____ GIVEN TEXT

Robyn Dora Radway

Associate Professor

Contact information

Vienna, Quellenstrasse 51
+36 1 327-3000 x2507
I am a historian of Habsburg central Europe and its imperial entanglements across internal and external borders (1450–1800). I specialize in the study of administrative institutions, scribal practices, book cultures, military conflicts, and material culture. I have published articles and chapters on costume books, arms and armor, dress and identity, Habsburg-Ottoman diplomacy, Ottoman Hungary, and the circulation of information on city streets and at imperial courts. I am currently a Key Researcher in the FWF funded Cluster of Excellence, Eurasian Transformations. I have also worked in several international and local museums with whom I continue to maintain strong ties. In both teaching and research, I seek to combine perspectives from art history with a primary-source-based historical method rooted in both Continental and Anglo-American traditions.

________

TASK INSTRUCTIONS
1: According to the profile of Robyn Dora Radway, which Cluster of Excellence is the historian a Key Researcher in?
2: Check each statement against the profile of Robyn Dora Radway. Answer yes if it agrees and no if it doesn't, and quote the deciding words each time.
(a) Radway holds the title of full professor.
(b) Radway has published on costume books.
(c) Radway's work with museums has been limited to local ones.

____ GIVEN ENTRIES

DFT results

wurtzite InN in P63mc, (11-20) surface, 5.3 Å film; DFT (PBEsol); surface energy: 1.50 J/m2
Y₃Sc₄InN₈ in Pm, neutral Sc monovacancy (site 3 of 4), 32-atom cell, chemical potentials of the pure elements; DFT (PBEsol) (remark: doubtful: it includes the strain energy of another functional's geometry); defect formation energy: 9.04 eV
RbTiPBr2 in P-6m2; DFT (PBEsol); density of states within about 0.4 eV of the Fermi level: 0.302 states/eV per atom
PdPt₃Ge₂Si₂ in Cc; PET-OMAD-S (machine-learned potential); shear modulus (Hill average): 59.09 GPa; Young's modulus (Hill average): 158.5 GPa; highest zone-centre vibration of the computed cell: 391.5 cm⁻¹; energy of mixing from Pd2GeSi and Pt2GeSi in the Pmn21 structure: -10.13 meV/atom
Li₄RhH₄ in I4/m, Ir substituting for Rh, site fraction 1/4; r2SCAN meta-GGA; density of states within about 0.4 eV of the Fermi level: 0.126 states/eV per atom
willemite-II silicon nitride, neutral Si monovacancy, 28-atom cell, N-rich growth conditions; PET-OMat-S+D3(BJ) (machine-learned potential); defect formation energy: 7.74 eV
pretulite (scandium orthophosphate); r2SCAN meta-GGA; energy of formation: -3.22 eV/atom
AuCuSn₈ in C222, (100) surface, 13.3 Å thick film; revPBE (remark: doubtful: it includes the strain energy of another functional's geometry); surface energy: 0.53 J/m2
Ta₃Ge₂Si₄ in C222, (001) surface, 19.9 Å thick film; DFT-LDA; work function: 4.47 eV
Sb₂Cl₃I₃ in P31m, two-dimensional structure, 1 layer thick; PBE0@PBE (remark: doubtful); electron affinity: 3.93 eV
NiCu in C2/m, (100) surface, 4.0 Å thick film; DFT (PBEsol); work function: 5.13 eV
tantalum digermanide in P6₂22; BLYP; calculated band gap: 0.00 eV; vs experiment: band gap = 0 eV (C40, a metal, no gap)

First-principles data

ilmenite NiTiO3 (under uniaxial strain of +2% in the [0001] direction) was studied in rigid-ion Morse (force field), where its cell volume per atom equals 11 Å³/atom. As measured, unstrained NiTiO3 (R-3) has a volume of 10.11 Å³/atom (diffraction).
C6ClI2N3O6 (C2, #5) was studied in DFT (LDA) (remark: doubtful: it includes the strain energy of another functional's geometry), where its heat of formation equals -0.2 eV atom⁻¹.
GeI2 (P63mc, #186) (fixed GeAt2 cell) was studied in EV93, where its hole conductivity effective mass (directional harmonic mean) equals 1.760 m0.
In2S3 (R-3m, #166) was studied in LDA+SOC, where its computed lowest direct band-gap energy E_dir equals 0.844 eV. Measurements on In2S3 (β, tetragonal, spinel type, I41/amd) find a smallest direct gap of 2.03 eV.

With r2SCAN, we obtain for As3Ni4Rb in #123 an E_form of -0.36 eV atom⁻¹.
Calculations on AgGa2Se4 in #111 with r²SCAN+rVV10 yield an E_form of -0.48 eV atom⁻¹.
Calculations on BaMn4Se8 in #166 with r²SCAN+rVV10 yield a Bader partial charge averaged over Ba sites of 1.51 e, a Bader partial charge averaged over Mn sites of 1.19 e and a Bader partial charge averaged over Se sites of -0.79 e.
Calculations on AuI4In in #82 with r²SCAN+rVV10 yield a magnitude of the I quadrupole coupling constant of 810 MHz and a highest pure quadrupole resonance frequency of iodine of 216 MHz.
With r2SCAN, we obtain for Ga3Ge2IrY3 in #189 a theoretical band-gap energy of 0.00 eV.
With r²SCAN+rVV10, we obtain for 1T-S2Zr in #164 an E(VB) − E(VB−1) of 0.11 eV.
With r2SCAN, we obtain for AlCo2Gd2 in #71 a main component V_zz of the EFG tensor at Gd of -12.4 ×10²¹ V/m², an EFG asymmetry parameter η at the Gd site of 0.79, a magnitude of the Gd quadrupole coupling constant of 380 MHz, a highest pure quadrupole resonance frequency of gadolinium of 209 MHz, a main component V_zz of the EFG tensor at Co of 0.94 ×10²¹ V/m² and an EFG asymmetry parameter η at the Co site of 0.90.
With r2SCAN, we obtain for AgGaLa4O in #63 a CIE 1976 lightness of 77, an a* of 1, a CIELAB b* of 0.00 and a chroma (C*_ab) of 1.
Calculations on CaCl6CoNa2 in #146 with HSE06 yield a theoretical band-gap energy of 4.61 eV.
With r2SCAN, we obtain for AuCuSb2 in #38 an optical dielectric constant (real part, 633 nm) of -4.7 and an imaginary part of the dielectric constant at a wavelength of 633 nm of 16.
With r²SCAN+rVV10, we obtain for Ba2CrSe6Ti in #164 a density of 5.58 g/cc.
Calculations on Ca8In2Rh in #12 with r2SCAN yield a R at λ = 450 nm of 51 %, a R at λ = 550 nm of 56 %, a R at λ = 633 nm of 58 % and a R at λ = 650 nm of 58 %.
With r²SCAN+rVV10, we obtain for C8H9CuN5O3S in #2 a per-atom electron population of the occupied Cu(3d) states of 9.3, an occupied Cu 3d band center relative to the valence band maximum of -2.76 eV, a per-atom electron population of the occupied C(2p) states of 2.6, an occupied C 2p band center relative to the valence band maximum of -5.66 eV, a per-atom electron population of the occupied O(2p) states of 4.5 and an occupied O 2p band center relative to the valence band maximum of -4.46 eV.
With r2SCAN, we obtain for Al2Cr3V in #99 a R at λ = 450 nm of 52 %, a R at λ = 550 nm of 51 %, a R at λ = 633 nm of 50 % and a R at λ = 650 nm of 51 %.
Calculations on CeNi5B2 in Immm with r2SCAN yield a ρ × λ (worst axis) of 25.4 ×10⁻¹⁶ Ω m².
Calculations on Au2Ca3Sb in #164 with r2SCAN yield an optical dielectric constant (real part, 633 nm) of -2.6 and an imaginary part of the dielectric constant at a wavelength of 633 nm of 17.
Calculations on FeNi5Zn4 in #123 with r2SCAN yield an interband ε_2 at 0.5 eV of 65, an interband ε_2 at 0.75 eV of 45, an interband ε_2 at 1 eV of 28, an interband ε_2 at 1.25 eV of 24, an interband ε_2 at 1.5 eV of 23 and an interband ε_2 at 2 eV of 15.
Calculations on Pd5InS in P4/mmm with r2SCAN yield an elastic stiffness C11 of 190 GPa, an elastic stiffness C12 of 149 GPa, an elastic stiffness C13 of 126 GPa, an elastic stiffness C33 of 211 GPa, an elastic stiffness C44 of 42.7 GPa and an elastic stiffness C66 of 68.4 GPa.
Calculations on C3Lu2Mo2 in #12 with r2SCAN yield a R at λ = 450 nm of 42 %, a R at λ = 550 nm of 46 %, a R at λ = 633 nm of 46 % and a R at λ = 650 nm of 46 %.
Calculations on Cr2F8MnZn in #12 with r²SCAN+U yield an energy above the convex hull of 45 meV/atom and a density of 4.13 g/cc.
With r2SCAN, we obtain for Ca2Cu4GaSi3 in #99 a cell volume per atom of 16.4 Å³ per atom.
Calculations on AgO5SeTa in #57 with r2SCAN yield a per-atom electron population of the occupied Ag(4d) states of 9.9, an occupied Ag 4d band center relative to the valence band maximum of -1.52 eV, a per-atom electron population of the occupied Ta(5d) states of 2.3, an occupied Ta 5d band center relative to the valence band maximum of -4.52 eV, a per-atom electron population of the occupied Se(4p) states of 2.1 and an occupied Se 4p band center relative to the valence band maximum of -5.40 eV.
Calculations on Ag7InSb2Zn2 in #65 with r2SCAN yield a reflectance trough wavelength of 530 nm and a reflectance at the dip of 64 %.
Calculations on Ca2IrNPd in #123 with r2SCAN yield a main component V_zz of the EFG tensor at Ca of -3.26 ×10²¹ V/m², an EFG asymmetry parameter η at the Ca site of 0.67, a magnitude of the Ca quadrupole coupling constant of 3.22 MHz, a highest pure quadrupole resonance frequency of calcium of 0.658 MHz, a main component V_zz of the EFG tensor at N of -3.88 ×10²¹ V/m² and an EFG asymmetry parameter η at the N site of 0.00.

________

REPLIES
1: Eurasian Transformations

2:
(a) No: "Associate Professor"
(b) Yes: "I have published articles and chapters on costume books"
(c) No: "I have also worked in several international and local museums"